The government allocated two plots of land to the Russian military base in the country which will be used by its helicopter squadron.
One of them is located inside the Yerevan’s Erebuni military airport that currently hosts both Armenian and Russian warplanes. The government said the Russians will build there a fuel depot for the choppers.
The other property is located nearby. A government statement referred to it as a “cantonment” where the helicopter gunships and their Russian pilots will be based.
Plans for their deployment were first made public last month by Colonel Aleksandr Petrov, the commander of the aviation unit of the Russian base. Petrov said the Russian military also plans to modernize its 16 MiG-29 fighter jets stationed in Armenia.
An explanatory note released by the Armenian government revealed that Russian and Armenian defense officials agreed on the helicopter deployment at a meeting in Yerevan last April. “The Russian side offered to strengthen the Russian military base No 102 and to that end 18 helicopters are due to be provided to the Republic of Armenia in November,” it said.
The Defense Ministry refused to clarify whether this wording means that some of the helicopters will be given to the Armenian armed forces.
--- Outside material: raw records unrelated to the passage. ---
Relaxed structures from a DFT study of In on Mo's site at the 1/2⟨111⟩ 71° mixed dislocation in Mo (Im-3m)

They can include metastable forms and reference structures, such as a clean host or a free molecule. Learned potentials proposed many of the starting structures, and made any amorphous part.

The defect in the dipole's cell (InMo608), relaxed in PBEsol with the first 420 atoms held:
609
Lattice="37.2058 0 -0.4518 1.2365 31.0146 0.4354 0 0 8.1315" pbc="T T T"
Mo 36.503 13.11 -0.17
Mo 28.993 4.07 -0.117
Mo 36.82 4.25 -0.085
Mo 21.181 4.267 -0.144
Mo 25.13 6.333 -0.12
Mo 32.86 6.316 -0.112
Mo 17.371 6.608 -0.111
Mo 28.992 8.49 -0.117
Mo 36.648 8.634 -0.127
Mo 21.357 8.67 -0.1
Mo 32.789 10.741 -0.128
Mo 25.204 10.775 -0.101
Mo 28.992 12.929 -0.115
Mo 21.506 13.174 -0.055
Mo 13.905 9.036 0.001
Mo 17.725 11.089 -0.047
Mo 14.124 13.567 0.037
Mo 17.855 15.637 0.018
Mo 10.41 11.468 0.111
Mo 10.399 15.875 0.106
Mo 6.924 9.01 0.228
Mo 6.688 13.537 0.182
Mo 2.95 15.581 0.2
Mo 3.434 6.584 0.337
Mo 3.089 11.046 0.273
Mo 3.693 2.279 0.429
Mo 7.634 4.643 0.438
Mo 38.205 30.953 0.424
Mo 7.77 0.3 0.521
Mo 15.705 0.194 0.643
Mo 11.747 2.535 0.604
Mo 19.779 2.158 0.719
Mo 15.888 4.507 0.737
Mo 11.963 6.821 0.708
Mo 35.222 15.301 0.719
Mo 35.569 2.031 0.842
Mo 31.592 4.093 0.797
Mo 23.794 4.17 0.767
Mo 27.705 6.286 0.785
Mo 35.445 6.386 0.794
Mo 19.969 6.503 0.786
Mo 31.546 8.502 0.784
Mo 23.896 8.584 0.795
Mo 16.336 8.886 0.841
Mo 27.727 10.72 0.792
Mo 35.31 10.815 0.764
Mo 20.198 10.967 0.831
Mo 31.505 12.939 0.774
Mo 23.987 13.062 0.827
Mo 16.582 13.432 0.902
Mo 20.321 15.509 0.894
Mo 5.072 28.987 0.946
Mo 9.275 9.206 1.041
Mo 12.848 11.391 0.952
Mo 9.16 13.642 1.036
Mo 12.898 15.846 0.98
Mo 16.654 17.957 0.961
Mo 9.136 18.08 1.014
Mo 5.331 20.204 1.024
Mo 12.914 20.298 0.997
Mo 16.745 22.435 0.993
Mo 9.094 22.517 1.004
Mo 5.196 24.632 0.994
Mo 12.935 24.733 1.003
Mo 16.847 26.849 1.021
Mo 9.049 26.926 0.991
Mo 12.955 29.146 1.013
Mo 5.542 11.198 1.137
Mo 5.418 15.718 1.07
Mo 1.664 17.777 1.082
Mo 6.079 6.699 1.244
Mo 1.978 8.735 1.219
Mo 1.771 13.242 1.159
Mo 2.253 4.361 1.279
Mo 2.436 0.066 1.365
Mo 6.379 2.417 1.367
Mo 10.411 0.344 1.469
Mo 10.405 4.759 1.465
Mo 18.37 0.067 1.57
Mo 14.434 2.425 1.569
Mo 37.691 15.438 1.589
Mo 26.396 4.1 1.68
Mo 34.199 4.157 1.712
Mo 18.549 4.379 1.656
Mo 30.28 6.28 1.691
Mo 22.553 6.41 1.687
Mo 14.726 6.717 1.691
Mo 26.442 8.519 1.693
Mo 34.1 8.553 1.686
Mo 18.83 8.77 1.719
Mo 30.258 10.707 1.687
Mo 22.694 10.862 1.719
Mo 26.483 12.975 1.71
Mo 34.012 13.005 1.66
Mo 15.277 11.234 1.798
Mo 19.039 13.299 1.776
Mo 19.135 17.845 1.843
Mo 11.562 9.219 1.891
Mo 11.65 13.653 1.893
Mo 7.902 15.827 1.942
Mo 15.384 15.757 1.855
Mo 11.649 18.09 1.903
Mo 15.437 20.244 1.889
Mo 7.852 20.278 1.916
Mo 3.993 22.384 1.915
Mo 11.648 22.529 1.905
Mo 7.78 24.703 1.9
Mo 15.511 24.686 1.909
Mo 3.821 26.769 1.873
Mo 11.648 26.949 1.905
Mo 7.714 29.086 1.871
Mo 15.577 29.082 1.937
Mo 7.973 11.368 1.982
Mo 4.231 13.387 2.03
Mo 4.138 17.908 1.959
Mo 0.83 6.478 2.149
Mo 4.482 8.855 2.097
Mo 0.609 10.919 2.105
Mo 1.02 2.149 2.216
Mo 4.919 4.491 2.198
Mo 8.834 6.815 2.218
Mo 5.109 0.192 2.293
Mo 9.07 2.532 2.331
Mo 13.05 0.301 2.416
Mo 17.114 2.289 2.507
Mo 13.177 4.653 2.495
Mo 36.503 13.11 2.54
Mo 28.993 4.07 2.593
Mo 36.82 4.25 2.625
Mo 21.181 4.267 2.567
Mo 25.13 6.333 2.59
Mo 32.86 6.316 2.599
Mo 17.371 6.608 2.6
Mo 28.992 8.49 2.594
Mo 36.648 8.634 2.584
Mo 21.357 8.67 2.61
Mo 32.789 10.741 2.583
Mo 25.204 10.775 2.61
Mo 28.992 12.929 2.596
Mo 13.905 9.036 2.712
Mo 17.725 11.089 2.663
Mo 21.506 13.174 2.656
Mo 14.124 13.567 2.748
Mo 17.855 15.637 2.729
Mo 2.414 28.87 2.735
Mo 10.41 11.467 2.822
Mo 10.399 15.875 2.816
Mo 6.629 18.014 2.839
Mo 14.158 18.044 2.789
Mo 2.826 20.1 2.846
Mo 17.947 20.157 2.78
Mo 10.383 20.311 2.812
Mo 6.541 22.465 2.813
Mo 14.199 22.5 2.805
Mo 2.604 24.541 2.802
Mo 10.36 24.739 2.807
Mo 6.441 26.862 2.786
Mo 14.244 26.919 2.819
Mo 10.339 29.147 2.796
Mo 6.924 9.01 2.939
Mo 6.688 13.537 2.893
Mo 2.95 15.581 2.911
Mo 18.212 28.98 2.86
Mo 3.434 6.584 3.047
Mo 3.089 11.046 2.983
Mo 3.693 2.279 3.139
Mo 7.634 4.643 3.148
Mo 38.205 30.953 3.135
Mo 7.77 0.3 3.232
Mo 11.747 2.535 3.315
Mo 15.705 0.194 3.353
Mo 19.779 2.158 3.43
Mo 15.888 4.507 3.448
Mo 11.963 6.821 3.419
Mo 35.222 15.301 3.429
Mo 31.592 4.093 3.508
Mo 23.794 4.17 3.477
Mo 27.705 6.286 3.495
Mo 35.445 6.386 3.505
Mo 19.969 6.503 3.497
Mo 31.546 8.502 3.495
Mo 23.896 8.584 3.505
Mo 27.727 10.72 3.502
Mo 35.31 10.815 3.475
Mo 20.198 10.967 3.542
Mo 31.505 12.939 3.485
Mo 23.987 13.062 3.537
Mo 35.569 2.031 3.553
Mo 16.336 8.886 3.552
Mo 16.582 13.432 3.612
Mo 20.321 15.509 3.605
Mo 12.848 11.391 3.662
Mo 9.16 13.642 3.746
Mo 12.898 15.846 3.691
Mo 16.654 17.957 3.672
Mo 9.136 18.08 3.725
Mo 5.331 20.204 3.735
Mo 12.914 20.298 3.707
Mo 16.745 22.435 3.704
Mo 9.094 22.517 3.714
Mo 5.196 24.632 3.704
Mo 12.935 24.733 3.714
Mo 16.847 26.849 3.732
Mo 9.049 26.926 3.701
Mo 5.072 28.987 3.657
Mo 12.955 29.146 3.724
Mo 9.274 9.205 3.752
Mo 5.542 11.198 3.848
Mo 5.418 15.718 3.78
Mo 1.664 17.777 3.792
Mo 1.978 8.735 3.929
Mo 1.771 13.242 3.869
Mo 2.253 4.361 3.99
Mo 6.079 6.699 3.954
Mo 2.436 0.066 4.075
Mo 6.379 2.417 4.078
Mo 10.411 0.344 4.179
Mo 10.405 4.759 4.176
Mo 18.37 0.067 4.28
Mo 14.434 2.425 4.279
Mo 37.691 15.438 4.299
Mo 26.396 4.1 4.39
Mo 34.199 4.157 4.423
Mo 18.549 4.379 4.367
Mo 30.28 6.28 4.402
Mo 22.553 6.41 4.398
Mo 14.726 6.717 4.402
Mo 26.442 8.519 4.404
Mo 34.1 8.553 4.396
Mo 18.83 8.77 4.429
Mo 30.258 10.707 4.397
Mo 22.694 10.862 4.429
Mo 26.483 12.975 4.42
Mo 34.012 13.005 4.37
Mo 15.277 11.234 4.509
Mo 19.039 13.299 4.487
Mo 11.562 9.219 4.602
Mo 11.65 13.653 4.603
Mo 15.384 15.757 4.565
Mo 19.135 17.845 4.553
Mo 11.649 18.09 4.613
Mo 15.437 20.244 4.6
Mo 7.852 20.278 4.627
Mo 3.993 22.384 4.626
Mo 11.648 22.529 4.616
Mo 7.78 24.703 4.61
Mo 15.511 24.686 4.619
Mo 3.821 26.769 4.584
Mo 11.648 26.949 4.616
Mo 7.714 29.086 4.581
Mo 15.577 29.082 4.647
Mo 7.973 11.368 4.693
Mo 4.231 13.387 4.741
Mo 7.902 15.827 4.653
Mo 4.138 17.908 4.669
Mo 4.482 8.855 4.808
Mo 0.609 10.919 4.816
Mo 1.02 2.149 4.926
Mo 4.919 4.491 4.909
Mo 0.83 6.478 4.86
Mo 8.834 6.815 4.928
Mo 5.109 0.192 5.004
Mo 9.07 2.532 5.041
Mo 13.05 0.301 5.126
Mo 17.114 2.289 5.218
Mo 13.177 4.653 5.205
Mo 28.993 4.07 5.304
Mo 36.82 4.25 5.336
Mo 21.181 4.267 5.277
Mo 25.13 6.333 5.301
Mo 32.86 6.316 5.309
Mo 17.371 6.608 5.31
Mo 28.992 8.49 5.304
Mo 36.648 8.634 5.294
Mo 21.357 8.67 5.321
Mo 32.788 10.741 5.293
Mo 25.204 10.775 5.32
Mo 28.992 12.929 5.307
Mo 36.503 13.11 5.251
Mo 13.905 9.036 5.422
Mo 17.725 11.089 5.374
Mo 21.506 13.174 5.366
Mo 17.855 15.637 5.439
Mo 2.414 28.87 5.445
Mo 10.41 11.467 5.532
Mo 14.124 13.567 5.459
Mo 10.399 15.875 5.527
Mo 14.158 18.044 5.5
Mo 17.947 20.157 5.49
Mo 10.383 20.311 5.522
Mo 6.541 22.465 5.524
Mo 14.199 22.5 5.516
Mo 2.604 24.541 5.512
Mo 10.36 24.739 5.518
Mo 6.441 26.862 5.497
Mo 14.244 26.919 5.529
Mo 10.339 29.147 5.507
Mo 6.924 9.01 5.649
Mo 6.688 13.537 5.603
Mo 2.95 15.581 5.621
Mo 6.629 18.014 5.55
Mo 2.826 20.1 5.556
Mo 18.212 28.98 5.57
Mo 3.089 11.046 5.694
Mo 3.693 2.279 5.85
Mo 3.434 6.584 5.758
Mo 38.205 30.953 5.845
Mo 7.77 0.3 5.942
Mo 7.634 4.642 5.859
Mo 11.747 2.535 6.025
Mo 15.705 0.194 6.064
Mo 19.779 2.158 6.14
Mo 11.963 6.821 6.129
Mo 35.222 15.301 6.14
Mo 31.592 4.093 6.218
Mo 23.794 4.17 6.188
Mo 15.888 4.507 6.158
Mo 27.705 6.286 6.206
Mo 35.445 6.386 6.215
Mo 19.969 6.503 6.207
Mo 31.546 8.502 6.205
Mo 23.896 8.584 6.216
Mo 27.727 10.72 6.213
Mo 35.31 10.815 6.185
Mo 31.505 12.939 6.195
Mo 23.987 13.062 6.248
Mo 35.569 2.031 6.263
Mo 16.336 8.886 6.262
Mo 20.198 10.967 6.252
Mo 16.582 13.432 6.323
Mo 20.321 15.509 6.315
Mo 12.848 11.39 6.373
Mo 12.898 15.846 6.401
Mo 16.654 17.957 6.382
Mo 9.136 18.08 6.435
Mo 5.331 20.204 6.445
Mo 12.914 20.298 6.418
Mo 16.745 22.435 6.415
Mo 9.094 22.517 6.425
Mo 5.196 24.632 6.415
Mo 12.935 24.733 6.424
Mo 16.847 26.849 6.442
Mo 9.049 26.926 6.412
Mo 5.072 28.987 6.367
Mo 12.955 29.146 6.434
Mo 9.274 9.206 6.463
Mo 9.16 13.642 6.457
Mo 5.418 15.718 6.491
Mo 1.664 17.777 6.503
Mo 1.978 8.735 6.64
Mo 5.542 11.198 6.558
Mo 1.771 13.242 6.58
Mo 2.253 4.361 6.7
Mo 6.079 6.699 6.665
Mo 2.436 0.066 6.786
Mo 6.379 2.417 6.789
Mo 10.411 0.344 6.89
Mo 10.405 4.758 6.887
Mo 18.37 0.067 6.991
Mo 14.434 2.425 6.99
Mo 37.691 15.438 7.009
Mo 26.396 4.1 7.101
Mo 34.199 4.157 7.134
Mo 18.549 4.379 7.078
Mo 30.28 6.28 7.113
Mo 22.553 6.41 7.109
Mo 14.726 6.717 7.113
Mo 26.442 8.519 7.115
Mo 34.1 8.553 7.107
Mo 18.83 8.77 7.14
Mo 30.258 10.707 7.108
Mo 22.694 10.862 7.14
Mo 26.483 12.975 7.131
Mo 34.012 13.005 7.081
Mo 15.277 11.234 7.22
Mo 19.039 13.299 7.198
Mo 11.562 9.219 7.313
Mo 11.65 13.653 7.314
Mo 15.384 15.757 7.276
Mo 19.135 17.845 7.264
Mo 11.649 18.09 7.324
Mo 15.437 20.244 7.311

The ministry spokesman, Artsrun Hovannisian, said only that the deployment is part of growing Russian-Armenian military cooperation. “The Russian side has repeatedly spoken about the enlargement of its military base,” he told RFE/RL’s Armenian service (Azatutyun.am).
Hovannisian also stressed, “The Erebuni airport will in no case be fully handed over [to the Russians] because the airport also hosts an Armenian air force unit.”
Russian and Armenian officials announced in June that that Russia will help Armenia expand its relatively small air force within the framework of the Collective Security Treaty Organization (CSTO). But they did not elaborate.
Earlier this year, Moscow reportedly bolstered the base headquartered in Armenia’s second city of Gyumri with Iskander-M ballistic missiles capable of striking targets up to 400 kilometers away.